* David Woodhouse <[email protected]> wrote:
> On Tue, 2018-01-23 at 08:53 +0100, Ingo Molnar wrote:
> >
> > The patch below demonstrates the principle, it forcibly enables dynamic
> > ftrace
> > patching (CONFIG_DYNAMIC_FTRACE=y et al) and turns mcount/__fentry__ into a
> > RET:
> >
> > ffffffff81a01a40 <__fentry__>:
> > ffffffff81a01a40: c3 retq
> >
> > This would have to be extended with (very simple) call stack depth tracking
> > (just
> > 3 more instructions would do in the fast path I believe) and a suitable
> > SkyLake
> > workaround (and also has to play nice with the ftrace callbacks).
> >
> > On non-SkyLake the overhead would be 0 cycles.
>
> The overhead of forcing CONFIG_DYNAMIC_FTRACE=y is precisely zero
> cycles? That seems a little optimistic. ;)
The overhead of the quick hack patch I sent to show what exact code I mean is
obviously not zero.
The overhead of using my proposed solution, to utilize the function call
callback
that CONFIG_DYNAMIC_FTRACE=y provides, is exactly zero on non-SkyLake systems
where the callback is patched out, on typical Linux distros.

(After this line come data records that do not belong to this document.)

We ran rev-vdW-DF2 on the (110) face of Rh2WTi (space group P4/mmm) (film thickness 7.9 Å) and found that its vacuum work function is 4.50 eV.
We ran DFT-LDA on the (111) face of Sn2Au (space group Fm-3m) (film thickness 3.8 Å) and found that its vacuum work function is 4.43 eV.
We ran DFT (PBE) on the (110) surface of LuAu2In (space group Fm-3m) (9.8 Å film) and found that its vacuum work function is 4.11 eV.
We ran DFT-LDA on the (101) surface of theta-Al2Cu (space group I4/mcm) (3.8 Å film) and found that its vacuum work function is 4.64 eV.
When the (100) face of ZrSiS (space group P4/nmm) (film thickness 12.4 Å) is calculated with DFT (PBE), the vacuum work function is 4.48 eV.
When Ge (diamond, Fd-3m) is measured, the work function is 5 eV. When the (10-11) surface of Ge (space group P63/mmc) (9.3 Å film) is calculated with SCAN, the vacuum work function is 4.48 eV.
We ran r²SCAN+D4 on the (110) face of Mg2BaN2 (space group P2/m) (film thickness 8.0 Å) (remark: doubtful: the cells may differ in a second way, such as a distortion that only some of them made, so their differences needn't come from the stated change) and found that its vacuum work function is 2.61 eV.
We ran HSE06 hybrid DFT on the (100) face of NiRuSi2 (space group Pmn21) (film thickness 7.5 Å) and found that its vacuum work function is 4.68 eV.
When the (110) face of Al2CuRu (space group Cmme) (film thickness 8.7 Å) is calculated with DFT-LDA, the vacuum work function is 4.88 eV.
When the (010) face of Hf2CN (space group C2/m) (film thickness 6.5 Å) is calculated with rev-vdW-DF2, the vacuum work function is 3.64 eV.
In experiments on Ca2N (R-3m), the work function is 3.5 eV (photoemission). When the (11-20) face of Ca2N (space group R-3m) (film thickness 3.6 Å) is calculated with DFT (PBEsol), the vacuum work function is 2.06 eV.
We ran DFT-LDA on a 2D form of MgSiTe3 (space group R3m) (number of layers: 2) (remark: doubtful) and found that its vacuum work function is 5.09 eV.
When the (0001) face of Ti3Pb (space group P63/mmc) (film thickness 7.0 Å) is calculated with DFT (PBE), the vacuum work function is 4.17 eV.
When the (11-20) face of InBNSb (space group R3m) (film thickness 7.2 Å) is calculated with DFT-LDA, the vacuum work function is 4.59 eV.
Experiment gives the (001) surface of Ta (Im-3m) a work function of 4.15 eV (single crystal, (001) face). When the (001) face of bcc Ta (film thickness 11.5 Å) is calculated with rVV10, the vacuum work function is 4.16 eV.
We ran DFT (PBEsol) on the (110) face of SnAuLi2 (space group F-43m) (film thickness 4.6 Å) and found that its vacuum work function is 3.89 eV.
We ran DFT (PBEsol) on the (10-10) face of hexagonal Ni2P (film thickness 10.1 Å) and found that its vacuum work function is 5.05 eV.
When the (100) face of PdPtSi2 (space group Pmn21) (film thickness 7.1 Å) is calculated with DFT (PBEsol), the vacuum work function is 4.88 eV.
When the (11-20) surface of RuCuAl4 (space group R-3m) (6.2 Å film) is calculated with DFT (PBE), the vacuum work function is 4.33 eV.
When the (100) surface of BaNi2P2 (space group I4/mmm) (5.9 Å film) is calculated with DFT-LDA, the vacuum work function is 3.56 eV.
We ran r2SCAN meta-GGA on the (110) face of IrO2 (space group P42/mnm) (film thickness 6.4 Å) and found that its vacuum work function is 5.99 eV.
When the (11-20) face of NbTaN2 (space group P-6m2) (film thickness 6.0 Å) is calculated with DFT (PBE), the vacuum work function is 3.91 eV.
When a 2D form of Al2CuS4 (space group R3m) (layer number N = 1) is calculated with vdW-DF-cx (remark: doubtful), the vacuum work function is 6.91 eV.
When a (010)-oriented film of RhSi (approximately 9 Å thick, with Ir on the outermost Rh sites) is calculated with r2SCAN meta-GGA, the vacuum work function is 4.77 eV.
We ran DFT (PBEsol) on the (100) face of NiRhAs (space group P4/nmm) (film thickness 7.1 Å) and found that its vacuum work function is 4.88 eV.
When the (11-20) face of PbGaIr2 (space group P-6m2) (film thickness 7.9 Å) is calculated with DFT (PBE), the vacuum work function is 4.76 eV.
When the (100) surface of La2Ni2In (space group P4/mbm) (7.5 Å film) is calculated with r2SCAN meta-GGA, the vacuum work function is 2.55 eV.
We ran DFT (PBEsol) on the (001) face of Sn2Ni3Sb2 (space group C2/m) (film thickness 15.3 Å) and found that its vacuum work function is 4.47 eV.
We ran DFT (PBE) on a 2D form of TaHfSe2Te2 (space group Pm) (number of layers: 2) (remark: doubtful) and found that its vacuum work function is 4.28 eV.
When the (11-20) face of Mn2CaP2 (space group P-3m1) (film thickness 5.6 Å) is calculated with DFT (PBEsol), the vacuum work function is 3.53 eV.
When the (110) face of AlNiRuTi (space group P4mm) (film thickness 4.3 Å) is calculated with DFT-LDA, the vacuum work function is 4.78 eV.
We ran DFT (PBE) on the (11-20) face of NbTaCN (space group R3m) (film thickness 9.4 Å) and found that its vacuum work function is 3.89 eV.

The callback is widely enabled on distro kernels:
Fedora: CONFIG_DYNAMIC_FTRACE=y
Ubuntu: CONFIG_DYNAMIC_FTRACE=y
OpenSuse (default flavor): CONFIG_DYNAMIC_FTRACE=y
BTW., the reason this is enabled on all distro kernels is because the overhead
is
a single patched-in NOP instruction in the function epilogue, when tracing is
disabled. So it's not even a CALL+RET - it's a patched in NOP.
Thanks,
Ingo